■ **WHAT TO PRODUCE**
Word for word, retype the entire listing.

■ **SUPPLIED INFORMATION**
▬▬▬▬▬▬
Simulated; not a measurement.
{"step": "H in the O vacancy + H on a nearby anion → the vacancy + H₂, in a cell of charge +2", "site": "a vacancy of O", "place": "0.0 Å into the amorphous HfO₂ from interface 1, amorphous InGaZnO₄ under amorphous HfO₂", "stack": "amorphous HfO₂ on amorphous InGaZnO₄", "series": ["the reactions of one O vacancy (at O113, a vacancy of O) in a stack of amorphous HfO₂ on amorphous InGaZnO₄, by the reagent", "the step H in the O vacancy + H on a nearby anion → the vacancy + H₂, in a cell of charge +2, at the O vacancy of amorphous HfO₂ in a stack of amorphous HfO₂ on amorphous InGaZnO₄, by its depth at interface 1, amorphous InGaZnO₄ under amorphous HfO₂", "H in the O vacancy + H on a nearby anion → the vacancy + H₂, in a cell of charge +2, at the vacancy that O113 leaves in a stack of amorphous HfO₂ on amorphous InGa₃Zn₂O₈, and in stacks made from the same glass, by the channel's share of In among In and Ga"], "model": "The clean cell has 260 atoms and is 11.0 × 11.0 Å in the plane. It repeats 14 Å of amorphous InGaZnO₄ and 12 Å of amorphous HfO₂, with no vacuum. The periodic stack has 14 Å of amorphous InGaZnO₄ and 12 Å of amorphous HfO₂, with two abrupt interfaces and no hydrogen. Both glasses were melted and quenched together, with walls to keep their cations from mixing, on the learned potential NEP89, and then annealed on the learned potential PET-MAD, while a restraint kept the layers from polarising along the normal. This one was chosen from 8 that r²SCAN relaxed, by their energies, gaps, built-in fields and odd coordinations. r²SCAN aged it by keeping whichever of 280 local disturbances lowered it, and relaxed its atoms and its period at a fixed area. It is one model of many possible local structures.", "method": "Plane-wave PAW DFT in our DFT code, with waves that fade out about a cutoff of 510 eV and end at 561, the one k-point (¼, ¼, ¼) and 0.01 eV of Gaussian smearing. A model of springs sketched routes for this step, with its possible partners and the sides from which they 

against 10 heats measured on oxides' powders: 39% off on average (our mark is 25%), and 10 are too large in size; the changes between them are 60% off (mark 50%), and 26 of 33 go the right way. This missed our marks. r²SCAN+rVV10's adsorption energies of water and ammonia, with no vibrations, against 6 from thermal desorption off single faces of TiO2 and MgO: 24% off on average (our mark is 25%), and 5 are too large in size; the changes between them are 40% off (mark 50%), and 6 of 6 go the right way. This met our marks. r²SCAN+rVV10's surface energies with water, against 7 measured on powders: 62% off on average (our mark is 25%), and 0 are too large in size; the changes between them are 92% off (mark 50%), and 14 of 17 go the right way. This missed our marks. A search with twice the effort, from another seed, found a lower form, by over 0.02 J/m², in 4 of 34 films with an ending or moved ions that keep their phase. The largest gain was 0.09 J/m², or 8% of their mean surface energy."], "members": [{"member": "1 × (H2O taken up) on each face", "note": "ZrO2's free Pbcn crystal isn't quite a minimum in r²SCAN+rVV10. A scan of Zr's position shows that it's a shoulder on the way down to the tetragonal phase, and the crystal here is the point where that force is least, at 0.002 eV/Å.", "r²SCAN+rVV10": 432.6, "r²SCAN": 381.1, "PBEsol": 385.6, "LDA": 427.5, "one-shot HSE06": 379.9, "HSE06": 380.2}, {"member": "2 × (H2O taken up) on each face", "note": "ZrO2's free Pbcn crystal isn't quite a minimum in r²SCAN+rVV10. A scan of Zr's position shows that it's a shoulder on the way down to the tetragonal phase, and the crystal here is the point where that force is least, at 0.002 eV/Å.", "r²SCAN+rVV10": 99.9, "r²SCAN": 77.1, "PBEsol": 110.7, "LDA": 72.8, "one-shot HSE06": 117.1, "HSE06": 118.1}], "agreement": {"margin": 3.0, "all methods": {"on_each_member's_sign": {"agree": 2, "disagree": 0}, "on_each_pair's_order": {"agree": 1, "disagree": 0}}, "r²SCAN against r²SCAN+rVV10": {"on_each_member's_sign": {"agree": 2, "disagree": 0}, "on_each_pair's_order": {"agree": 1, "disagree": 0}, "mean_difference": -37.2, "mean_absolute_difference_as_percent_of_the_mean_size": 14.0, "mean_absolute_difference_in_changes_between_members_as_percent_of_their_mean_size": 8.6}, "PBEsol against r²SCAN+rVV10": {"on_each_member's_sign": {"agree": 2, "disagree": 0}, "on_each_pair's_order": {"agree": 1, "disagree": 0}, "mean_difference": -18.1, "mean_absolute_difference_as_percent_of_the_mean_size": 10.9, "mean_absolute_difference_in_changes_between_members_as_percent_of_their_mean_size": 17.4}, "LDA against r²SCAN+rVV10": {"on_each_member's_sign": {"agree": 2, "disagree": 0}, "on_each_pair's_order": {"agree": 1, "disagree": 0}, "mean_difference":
▬▬▬▬▬▬
■ **REPLY TO THE TASK**
Simulated; not a measurement.
{"step": "H in the O vacancy + H on a nearby anion → the vacancy + H₂, in a cell of charge +2", "site": "a vacancy of O", "place": "0.0 Å into the amorphous HfO₂ from interface 1, amorphous InGaZnO₄ under amorphous HfO₂", "stack": "amorphous HfO₂ on amorphous InGaZnO₄", "series": ["the reactions of one O vacancy (at O113, a vacancy of O) in a stack of amorphous HfO₂ on amorphous InGaZnO₄, by the reagent", "the step H in the O vacancy + H on a nearby anion → the vacancy + H₂, in a cell of charge +2, at the O vacancy of amorphous HfO₂ in a stack of amorphous HfO₂ on amorphous InGaZnO₄, by its depth at interface 1, amorphous InGaZnO₄ under amorphous HfO₂", "H in the O vacancy + H on a nearby anion → the vacancy + H₂, in a cell of charge +2, at the vacancy that O113 leaves in a stack of amorphous HfO₂ on amorphous InGa₃Zn₂O₈, and in stacks made from the same glass, by the channel's share of In among In and Ga"], "model": "The clean cell has 260 atoms and is 11.0 × 11.0 Å in the plane. It repeats 14 Å of amorphous InGaZnO₄ and 12 Å of amorphous HfO₂, with no vacuum. The periodic stack has 14 Å of amorphous InGaZnO₄ and 12 Å of amorphous HfO₂, with two abrupt interfaces and no hydrogen. Both glasses were melted and quenched together, with walls to keep their cations from mixing, on the learned potential NEP89, and then annealed on the learned potential PET-MAD, while a restraint kept the layers from polarising along the normal. This one was chosen from 8 that r²SCAN relaxed, by their energies, gaps, built-in fields and odd coordinations. r²SCAN aged it by keeping whichever of 280 local disturbances lowered it, and relaxed its atoms and its period at a fixed area. It is one model of many possible local structures.", "method": "Plane-wave PAW DFT in our DFT code, with waves that fade out about a cutoff of 510 eV and end at 561, the one k-point (¼, ¼, ¼) and 0.01 eV of Gaussian smearing. A model of springs sketched routes for this step, with its possible partners and the sides from which they 

against 10 heats measured on oxides' powders: 39% off on average (our mark is 25%), and 10 are too large in size; the changes between them are 60% off (mark 50%), and 26 of 33 go the right way. This missed our marks. r²SCAN+rVV10's adsorption energies of water and ammonia, with no vibrations, against 6 from thermal desorption off single faces of TiO2 and MgO: 24% off on average (our mark is 25%), and 5 are too large in size; the changes between them are 40% off (mark 50%), and 6 of 6 go the right way. This met our marks. r²SCAN+rVV10's surface energies with water, against 7 measured on powders: 62% off on average (our mark is 25%), and 0 are too large in size; the changes between them are 92% off (mark 50%), and 14 of 17 go the right way. This missed our marks. A search with twice the effort, from another seed, found a lower form, by over 0.02 J/m², in 4 of 34 films with an ending or moved ions that keep their phase. The largest gain was 0.09 J/m², or 8% of their mean surface energy."], "members": [{"member": "1 × (H2O taken up) on each face", "note": "ZrO2's free Pbcn crystal isn't quite a minimum in r²SCAN+rVV10. A scan of Zr's position shows that it's a shoulder on the way down to the tetragonal phase, and the crystal here is the point where that force is least, at 0.002 eV/Å.", "r²SCAN+rVV10": 432.6, "r²SCAN": 381.1, "PBEsol": 385.6, "LDA": 427.5, "one-shot HSE06": 379.9, "HSE06": 380.2}, {"member": "2 × (H2O taken up) on each face", "note": "ZrO2's free Pbcn crystal isn't quite a minimum in r²SCAN+rVV10. A scan of Zr's position shows that it's a shoulder on the way down to the tetragonal phase, and the crystal here is the point where that force is least, at 0.002 eV/Å.", "r²SCAN+rVV10": 99.9, "r²SCAN": 77.1, "PBEsol": 110.7, "LDA": 72.8, "one-shot HSE06": 117.1, "HSE06": 118.1}], "agreement": {"margin": 3.0, "all methods": {"on_each_member's_sign": {"agree": 2, "disagree": 0}, "on_each_pair's_order": {"agree": 1, "disagree": 0}}, "r²SCAN against r²SCAN+rVV10": {"on_each_member's_sign": {"agree": 2, "disagree": 0}, "on_each_pair's_order": {"agree": 1, "disagree": 0}, "mean_difference": -37.2, "mean_absolute_difference_as_percent_of_the_mean_size": 14.0, "mean_absolute_difference_in_changes_between_members_as_percent_of_their_mean_size": 8.6}, "PBEsol against r²SCAN+rVV10": {"on_each_member's_sign": {"agree": 2, "disagree": 0}, "on_each_pair's_order": {"agree": 1, "disagree": 0}, "mean_difference": -18.1, "mean_absolute_difference_as_percent_of_the_mean_size": 10.9, "mean_absolute_difference_in_changes_between_members_as_percent_of_their_mean_size": 17.4}, "LDA against r²SCAN+rVV10": {"on_each_member's_sign": {"agree": 2, "disagree": 0}, "on_each_pair's_order": {"agree": 1, "disagree": 0}, "mean_difference":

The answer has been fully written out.